Lambrusco and Sangiovese are just the beginning.
There are six areas where different grape varieties grow in Emilia-Romagna, producing an array of high-quality PDO wines. Vines are cultivated throughout the region and grow on the sun-beaten hillsides in the countryside or in the fertile valleys that lie not too far from the sea.
This more coastal location is where the grapes are grown for the PDO Bosco Eliceo wines, also known as Vini delle Sabbie [sandy wines]: these encompass four grapevine varieties that take nourishment from the sandy soil and wet climate along the coastline between Ferrara and Ravenna. This area gives rise to the PDO Bosco Eliceo Fortana and PDO Bosco Eliceo Merlot red wines, and to the PDO Bosco Eliceo Sauvignon and PDO Bosco Eliceo Bianco white wines.
Heading towards the hilly countryside surrounding Bologna, you will come across the Colli Bolognesi wines: three red wines (Barbera, Merlot and Sauvignon) and four white wines (Sauvignon Blanc, Pinot Bianco, Riesling Italico and Chardonnay), in addition to the sparkling Pignoletto that works perfectly as an aperitif and also comes in still, spumante and superior varieties.
There is another hilly area, this time in the provinces of Parma and Piacenza, where wine production has long been a booming enterprise. Wine became part of Parma’s history from the Napoleonic era and has been carried on to this day with the cultivation of four vine varieties: the aromatic Malvasia di Candia and Sauvignon Blanc white grapes, and the Barbera and Bonarda red grapes, alongside many other allochthonous varieties, i.e. those that have been cultivated at a distance from where they originated from.
The Piacenza hills owe their fame to three wines in particular: the red PDO Gutturnio, made from a combination of Barbera and Croatina grapes, the aromatic white PDO Colli Piacentini Malvasia, and the refreshing PDO Ortrugo-Colli Piacentini, also white.
When you think of Romagna wine, the first that come to mind are Albana and Sangiovese. The area where PDO Romagna wines are produced is the vastest in the region, and owes its fame to the grapes from the white Albana variety, very typical of Romagna, with its dry, full-bodied flavour, and the legendary PDO Romagna Sangiovese, which is also produced in the Novello, Superiore and Riserva versions.

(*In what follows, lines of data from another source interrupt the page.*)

First-principles data

HSE gives Nb_Pb in rock salt PbTe (Fm-3m, no. 225) (site fraction 1/16) a total magnetic moment per cell of 3 Bohr magnetons and a largest atomic spin magnetic moment of 2.056 Bohr magnetons.
r²SCAN predicts that P_S (5-fold site) in monoclinic Y2OS2 (P21/c, no. 14) (site fraction 1/16) has a total magnetic moment per cell of 1 Bohr magnetons and a largest atomic spin magnetic moment of 0.519 Bohr magnetons.
HSE gives Ru substituting for In in chalcopyrite CuInSe2 (I-42d) (1 in 8) a total magnetic moment per cell of 1 Bohr magnetons and a largest atomic spin magnetic moment of 0.934 Bohr magnetons.
mBEEF predicts that Y_Ba in tetragonal BaCrS2 (P4/nmm, no. 129) (site fraction 1/8) (remark: doubtful) has a total magnetic moment per cell of 0.178 Bohr magnetons and a largest atomic spin magnetic moment of 3.765 Bohr magnetons.
WC predicts that Cu_Ni in ilmenite NiTiO3 (Cu doping level: 12.5%) (remark: not the ground state; doubtful) has a total magnetic moment per cell of 13 Bohr magnetons and a largest atomic spin magnetic moment of 1.504 Bohr magnetons.
r2SCAN+rVV10 gives Li_i^{0} in monoclinic KTaO3 (C2/m, no. 12) (calculated in a cell of 30 atoms) a total magnetic moment per cell of 1 Bohr magnetons.
r²SCAN predicts that In_Si (6-fold site) in monoclinic HfGe2Si3N8 (C2/m, no. 12) (site fraction 1/6) (remark: doubtful) has a total magnetic moment per cell of 0.120 Bohr magnetons and a largest atomic spin magnetic moment of 0.010 Bohr magnetons.
r²SCAN gives Cr_Ga in delafossite AgGaO2 (R-3m, no. 166) (Cr doping level: 14.3%) a total magnetic moment per cell of 3.001 Bohr magnetons.
DFT-LDA gives Ge_Al in tetragonal CuAlCl4 (I-4, no. 82) (site fraction 1/5) a total magnetic moment per cell of 1 Bohr magnetons and a largest atomic spin magnetic moment of 0.178 Bohr magnetons.
HLE16 predicts that Ti_Ba in rhombohedral Ba2LaRuO6 (R-3, no. 148) (site fraction 1/8) (remark: not the ground state) has a total magnetic moment per cell of 10.01 Bohr magnetons and a largest atomic spin magnetic moment of 1.926 Bohr magnetons.
r2SCAN+rVV10 predicts that Mn_V (site 1 of 2) in rhombohedral V2CrGaO6 (R3, no. 146) (site fraction 1/8) has a total magnetic moment per cell of 6 Bohr magnetons and a largest atomic spin magnetic moment of 3.897 Bohr magnetons.
r²SCAN gives V_Ge^{0} in monoclinic YLuGe2O7 (C2, no. 5) (calculated in a cell of 33 atoms) a total magnetic moment per cell of 3.999 Bohr magnetons and a largest atomic spin magnetic moment of 0.900 Bohr magnetons.
GGA-PBEsol predicts that Ta substituting for Mo in a sheet of MgTeMoO6 (1 in 4) (remark: doubtful: the cell isn't fully relaxed) has a total magnetic moment per cell of 0.997 Bohr magnetons and a largest atomic spin magnetic moment of 0.212 Bohr magnetons.
r²SCAN predicts that a neutral In vacancy in InGaB2N4 (I-42m) (32-atom cell) has a total magnetic moment per cell of 3 Bohr magnetons and a largest atomic spin magnetic moment of 0.507 Bohr magnetons.
DSH predicts that V_Na^{0} in orthorhombic NaHSe (Ama2, no. 40) (calculated in a cell of 24 atoms) has a total magnetic moment per cell of 1 Bohr magnetons.
rVV10 gives Sb_S (site 3 of 7) in triclinic P2S7 (P-1, no. 2) (site fraction 1/28) a total magnetic moment per cell of 1 Bohr magnetons and a largest atomic spin magnetic moment of 0.276 Bohr magnetons.
r²SCAN predicts that Cr_Zr in rock salt ZrN (Cr doping level: 6.25%) (remark: doubtful) has a total magnetic moment per cell of 2.722 Bohr magnetons.
LDA+U gives V_O^{0} (next to 1 U) in a sheet of UB2O6 (calculated in a cell of 27 atoms) (remark: doubtful) a total magnetic moment per cell of 2 Bohr magnetons.
GGA-PBEsol predicts that cubic TaFe4Rh (F-43m, no. 216) has a total magnetic moment per cell of 26.65 Bohr magnetons and a largest atomic spin magnetic moment of 1.693 Bohr magnetons.
r2SCAN+rVV10 gives Ni_Be in wurtzite BeO (site fraction 1/36) a total magnetic moment per cell of 2 Bohr magnetons and a largest atomic spin magnetic moment of 1.553 Bohr magnetons.
GGA-PBEsol gives Hg_Ga in α-Ga2O3 (site fraction 1/16) a total magnetic moment per cell of 1 Bohr magnetons and a largest atomic spin magnetic moment of 0.187 Bohr magnetons.
r²SCAN predicts that Sn_Al in GdAlO3 perovskite (Pnma, no. 62) (site fraction 1/8) has a total magnetic moment per cell of 55 Bohr magnetons and a largest atomic spin magnetic moment of 6.656 Bohr magnetons.
r²SCAN gives MoGe5N8 (Pm) (middle pair) (remark: doubtful) a total magnetic moment per cell of 2 Bohr magnetons.
r²SCAN gives V_Na^{0} in tetragonal RbNaMg2Bi2 (P4mm, no. 99) (calculated in a cell of 24 atoms) (remark: doubtful) a total magnetic moment per cell of 0.333 Bohr magnetons and a largest atomic spin magnetic moment of 0.033 Bohr magnetons.
r2SCAN+rVV10 gives vanadium replacing molybdenum (8-fold site) in rhombohedral Ti2Mo3 (R-3m, no. 166) (site fraction 1/21) (remark: doubtful) a total magnetic moment per cell of 2.312 Bohr magnetons.
GGA-PBEsol predicts that Pd_Cu in 3R-LaCuO2 (site fraction 1/8) has a total magnetic moment per cell of 0.999 Bohr magnetons and a largest atomic spin magnetic moment of 0.379 Bohr magnetons.
N12 gives P_S (next to 3 Ba and 3 Pb) in trigonal BaPb2S3 (P-3m1, no. 164) (P doping level: 8.33%) (remark: doubtful: the moment doesn't fit the electron count, so bands are partly filled on this k-mesh) a total magnetic moment per cell of 0.667 Bohr magnetons and a largest atomic spin magnetic moment of 0.088 Bohr magnetons.
r²SCAN gives Mg_Ge in eulytine-type Bi4Ge3O12 (site fraction 1/6) a total magnetic moment per cell of 2 Bohr magnetons and a largest atomic spin magnetic moment of 0.144 Bohr magnetons.
r2SCAN+D3(BJ) gives Te_Cl (6-fold site) in tetragonal Cs2InCl5 (P4/mmm, no. 123) (site fraction 1/20) (remark: doubtful) a total magnetic moment per cell of 1 Bohr magnetons and a largest atomic spin magnetic moment of 0.543 Bohr magnetons.
HSE gives In_Mo in lacunar spinel Mo4AlS8 (F-43m, no. 216) (site fraction 1/8) a total magnetic moment per cell of 0.997 Bohr magnetons and a largest atomic spin magnetic moment of 0.225 Bohr magnetons.
r2SCAN+rVV10 gives Mn substituting for As (6-fold site) in As2Se3 (C2/m) (1 in 12) a total magnetic moment per cell of 4 Bohr magnetons and a largest atomic spin magnetic moment of 3.886 Bohr magnetons.
mBEEF gives vanadium replacing tellurium in a sheet of Te2SeO7 (site fraction 1/8) a total magnetic moment per cell of 1 Bohr magnetons and a largest atomic spin magnetic moment of 1.007 Bohr magnetons.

Another equally famous wine is Lambrusco, which is mainly produced in the areas of Modena and Reggio Emilia, known as the Terre del Lambrusco PDO, the land of PDO Lambrusco. With its seven branches − Sorbara, Grasparossa, Salamino, Marani, Maestri, Montericco and Ancellotta − this sparkling red wine is characterised by a fruity or violet aroma, and by its classic pink bubbles.

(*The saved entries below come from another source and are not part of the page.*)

When a (010) slab of Ir<sub>2</sub>MnTe<sub>6</sub> (ca. 8 Å thick, in the ordered crystal's own setting, outermost Ir sites occupied by Nb) is calculated with DFT-PBEsol, the mean nearest-neighbor separation is 2.609 Å, the z<sub>max</sub> − z<sub>min</sub> of the atomic positions is 7.218 Å and the substituent–host nearest-neighbor distance in the film is 2.627 Å.
When the (11-20) face of TiMnSb (P6<sub>3</sub>/mmc, #194) (film 9.0 angstroms in thickness) is calculated with DFT-PBEsol (remark: doubtful), the mean nearest-neighbor separation is 2.627 Å, the slab thickness between the outermost nuclei is 7.269 Å and the closest atom–atom distance is 2.538 Å.
When the (100) surface of CsTiSeS2 (P-1) (5.4 Å film) is calculated with DFT-HSE06, the mean nearest-neighbor separation is 2.494 Å, the slab thickness between the outermost nuclei is 3.192 Å and the closest atom–atom distance is 2.137 Å.
When the (110) surface of Au5Cu4Ge (P4/mmm) (6.6 Å film) is calculated with DFT-r2SCAN, the mean nearest-neighbor separation is 2.644 Å, the slab thickness between the outermost nuclei is 4.622 Å and the closest atom–atom distance is 2.585 Å.
We ran DFT-PBEsol on a (010) film of MgNi5 (about 11 Å thick, with Pt for the outermost Ni) and found that its mean nearest-neighbor separation is 2.479 Å, its z<sub>max</sub> − z<sub>min</sub> of the atomic positions is 9.632 Å and its substituent–host nearest-neighbor distance in the film is 2.604 Å.
When the (11-20) face of Sr<sub>2</sub>CuSi (R3m, #160) (film 4.2 angstroms in thickness) is calculated with DFT-r2SCAN, the mean nearest-neighbor separation is 2.634 Å, the slab thickness between the outermost nuclei is 2.209 Å and the closest atom–atom distance is 2.296 Å.
We ran DFT-r2SCAN on the (110) face of Ba<sub>5</sub>AuAg<sub>4</sub> (P4/mmm, #123) (film 5.6 angstroms in thickness) and found that its mean nearest-neighbor separation is 3.240 Å, its slab thickness between the outermost nuclei is 3.196 Å and its closest atom–atom distance is 3.203 Å.
When the (110) surface of CoPt3 (Pmmm) (8.8 Å film) is calculated with DFT-r2SCAN, the mean nearest-neighbor separation is 2.655 Å, the slab thickness between the outermost nuclei is 6.759 Å and the closest atom–atom distance is 2.590 Å.
When the (0001) face of V<sub>2</sub>WMo<sub>2</sub> (R-3m, #166) (film 17.7 angstroms in thickness) is calculated with DFT-r2SCAN, the mean nearest-neighbor separation is 2.563 Å, the slab thickness between the outermost nuclei is 16.38 Å and the closest atom–atom distance is 2.354 Å.
When the (001) face of LaPd<sub>4</sub>Sn<sub>2</sub> (P4<sub>2</sub>/mnm, #136) (film 4.2 angstroms in thickness) is calculated with DFT-r2SCAN, the mean nearest-neighbor separation is 2.666 Å, the slab thickness between the outermost nuclei is 3.153 Å and the closest atom–atom distance is 2.619 Å.
When a two-dimensional (2D) nanosheet of PdSeS (P3m1, #156) (2 monolayers) is calculated with r²SCAN+D3(BJ), the mean nearest-neighbor separation is 2.437 Å, the z<sub>max</sub> − z<sub>min</sub> of the atomic positions is 7.516 Å and the mean interlayer distance is 4.939 Å.
We ran DFT-r2SCAN on the (11-20) face of In<sub>2</sub>Ga<sub>2</sub>N<sub>3</sub>As (R3m, #160) (film 8.9 angstroms in thickness) and found that its mean nearest-neighbor separation is 2.025 Å, its slab thickness between the outermost nuclei is 8.629 Å and its closest atom–atom distance is 1.843 Å.
When a (0001) slab of Ni<sub>2</sub>Sn<sub>3</sub> (thickness ≈ 11 Å, Au substituted for the outermost Ni) is calculated with DFT-PBEsol, the mean nearest-neighbor separation is 2.528 Å, the z<sub>max</sub> − z<sub>min</sub> of the atomic positions is 10.65 Å and the substituent–host nearest-neighbor distance in the film is 2.560 Å.
We ran DFT-r2SCAN on the (110) surface of Nb5Mo3 (P4/mmm) (9.1 Å film) and found that its mean nearest-neighbor separation is 2.690 Å, its slab thickness between the outermost nuclei is 6.728 Å and its closest atom–atom distance is 2.679 Å.
When the (101) face of ordered CoIn<sub>0.2</sub>Al<sub>0.8</sub> (P4/mmm, #123) (film 8.4 angstroms in thickness) is calculated with DFT-r2SCAN, the mean nearest-neighbor separation is 2.445 Å, the slab thickness between the outermost nuclei is 7.759 Å and the closest atom–atom distance is 2.361 Å.
When the (001) face of TaRu<sub>2</sub> (I4<sub>1</sub>/amd, #141) (film 18.0 angstroms in thickness) is calculated with DFT-r2SCAN, the mean nearest-neighbor separation is 2.674 Å, the slab thickness between the outermost nuclei is 16.09 Å and the closest atom–atom distance is 2.620 Å.
When the (001) face of Pt<sub>2</sub>Cu<sub>5</sub> (C2/c, #15) (film 10.2 angstroms in thickness) is calculated with DFT-r2SCAN, the mean nearest-neighbor separation is 2.517 Å, the slab thickness between the outermost nuclei is 9.426 Å and the closest atom–atom distance is 2.484 Å.
We ran r²SCAN+rVV10 on a two-dimensional (2D) nanosheet of NiBi<sub>2</sub>F<sub>8</sub> (C2/m, #12) (1-layer-thick film) (remark: not the ground state) and found that its mean nearest-neighbor separation is 2.150 Å, its z<sub>max</sub> − z<sub>min</sub> of the atomic positions is 2.798 Å, its lattice parameter a is 3.477 Å and its unit-cell edge length b is 19.23 Å.
We ran DFT-r2SCAN on the (101) face of Mg<sub>2</sub>Pt<sub>4</sub>Pd<sub>2</sub>B (I4/mmm, #139) (film 4.6 angstroms in thickness) and found that its mean nearest-neighbor separation is 2.240 Å, its slab thickness between the outermost nuclei is 2.598 Å and its closest atom–atom distance is 2.086 Å.
When the (10-10) face of LiGaPb<sub>2</sub>O<sub>6</sub> (P-31m, #162) (film 4.7 angstroms in thickness) is calculated with DFT-r2SCAN, the mean nearest-neighbor separation is 1.976 Å, the slab thickness between the outermost nuclei is 3.122 Å and the closest atom–atom distance is 1.887 Å.
We ran DFT-r2SCAN on the (100) surface of Pd3Ni7 (C2/m) (12.7 Å film) and found that its mean nearest-neighbor separation is 2.504 Å, its slab thickness between the outermost nuclei is 11.51 Å and its closest atom–atom distance is 2.436 Å.
When the (110) face of Ho<sub>2</sub>PdZn (P4/mmm, #123) (film 5.0 angstroms in thickness) is calculated with DFT-PBEsol, the mean nearest-neighbor separation is 2.835 Å, the slab thickness between the outermost nuclei is 2.627 Å and the closest atom–atom distance is 2.807 Å.
We ran DFT-r2SCAN on the (001) surface of FeCo4Ni4 (I4/mmm) (5.2 Å film) and found that its mean nearest-neighbor separation is 2.440 Å, its slab thickness between the outermost nuclei is 3.608 Å and its closest atom–atom distance is 2.431 Å.
We ran DFT-r2SCAN on the (100) surface of CaScSe2 (P4/nmm) (7.9 Å film) and found that its mean nearest-neighbor separation is 2.722 Å, its slab thickness between the outermost nuclei is 6.341 Å and its closest atom–atom distance is 2.613 Å.
When the (001) face of La<sub>2</sub>GaN<sub>3</sub> (C2/c, #15) (film 17.8 angstroms in thickness) is calculated with DFT-HSE06, the mean nearest-neighbor separation is 2.101 Å, the slab thickness between the outermost nuclei is 16.82 Å and the closest atom–atom distance is 1.901 Å.
We ran r²SCAN+rVV10 on a two-dimensional (2D) nanosheet of CoSBr (C2/m, #12) (1-layer-thick film) and found that its mean nearest-neighbor separation is 2.280 Å, its z<sub>max</sub> − z<sub>min</sub> of the atomic positions is 2.868 Å, its lattice parameter a is 3.322 Å and its unit-cell edge length b is 5.973 Å.
When the (001) surface of GdScO3 (P21/m) (12.0 Å film) is calculated with DFT-PBEsol, the mean nearest-neighbor separation is 2.078 Å, the slab thickness between the outermost nuclei is 10.23 Å and the closest atom–atom distance is 1.974 Å.
When the (11-20) face of RbAu<sub>3</sub>Si (R3m, #160) (film 10.2 angstroms in thickness) is calculated with DFT-PBEsol, the mean nearest-neighbor separation is 2.582 Å, the slab thickness between the outermost nuclei is 10.46 Å and the closest atom–atom distance is 2.337 Å.
We ran DFT-r2SCAN on the (100) face of HfNiSi<sub>2</sub> (P4/nmm, #129) (film 11.0 angstroms in thickness) and found that its mean nearest-neighbor separation is 2.423 Å, its slab thickness between the outermost nuclei is 9.506 Å and its closest atom–atom distance is 2.174 Å.
When the (010) face of GaAlAsSb (Pmc2<sub>1</sub>, #26) (film 21.6 angstroms in thickness) is calculated with DFT-HSE06, the mean nearest-neighbor separation is 2.516 Å, the slab thickness between the outermost nuclei is 19.82 Å and the closest atom–atom distance is 2.463 Å.
When the (100) face of alpha-TeO<sub>2</sub> (film 12.1 angstroms in thickness) is calculated with DFT-HSE06, the mean nearest-neighbor separation is 1.855 Å, the slab thickness between the outermost nuclei is 11.54 Å and the closest atom–atom distance is 1.791 Å.
When the (001) face of TiCo (Cmcm, #63) (film 7.9 angstroms in thickness) is calculated with DFT-r2SCAN, the mean nearest-neighbor separation is 2.412 Å, the slab thickness between the outermost nuclei is 6.220 Å and the closest atom–atom distance is 2.354 Å.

If you want to learn more about Emilia-Romagna wines, nothing beats a visit to the Enoteca Regionale dell’Emilia Romagna wine-makers association, located in the stunning Rocca di Dozza citadel. As the guardian of the region's wine-making traditions and custodian of more than 1,000 different types of wine, this Enoteca comprises an exhibition and a wine bar where you can sample some of the wine for yourself.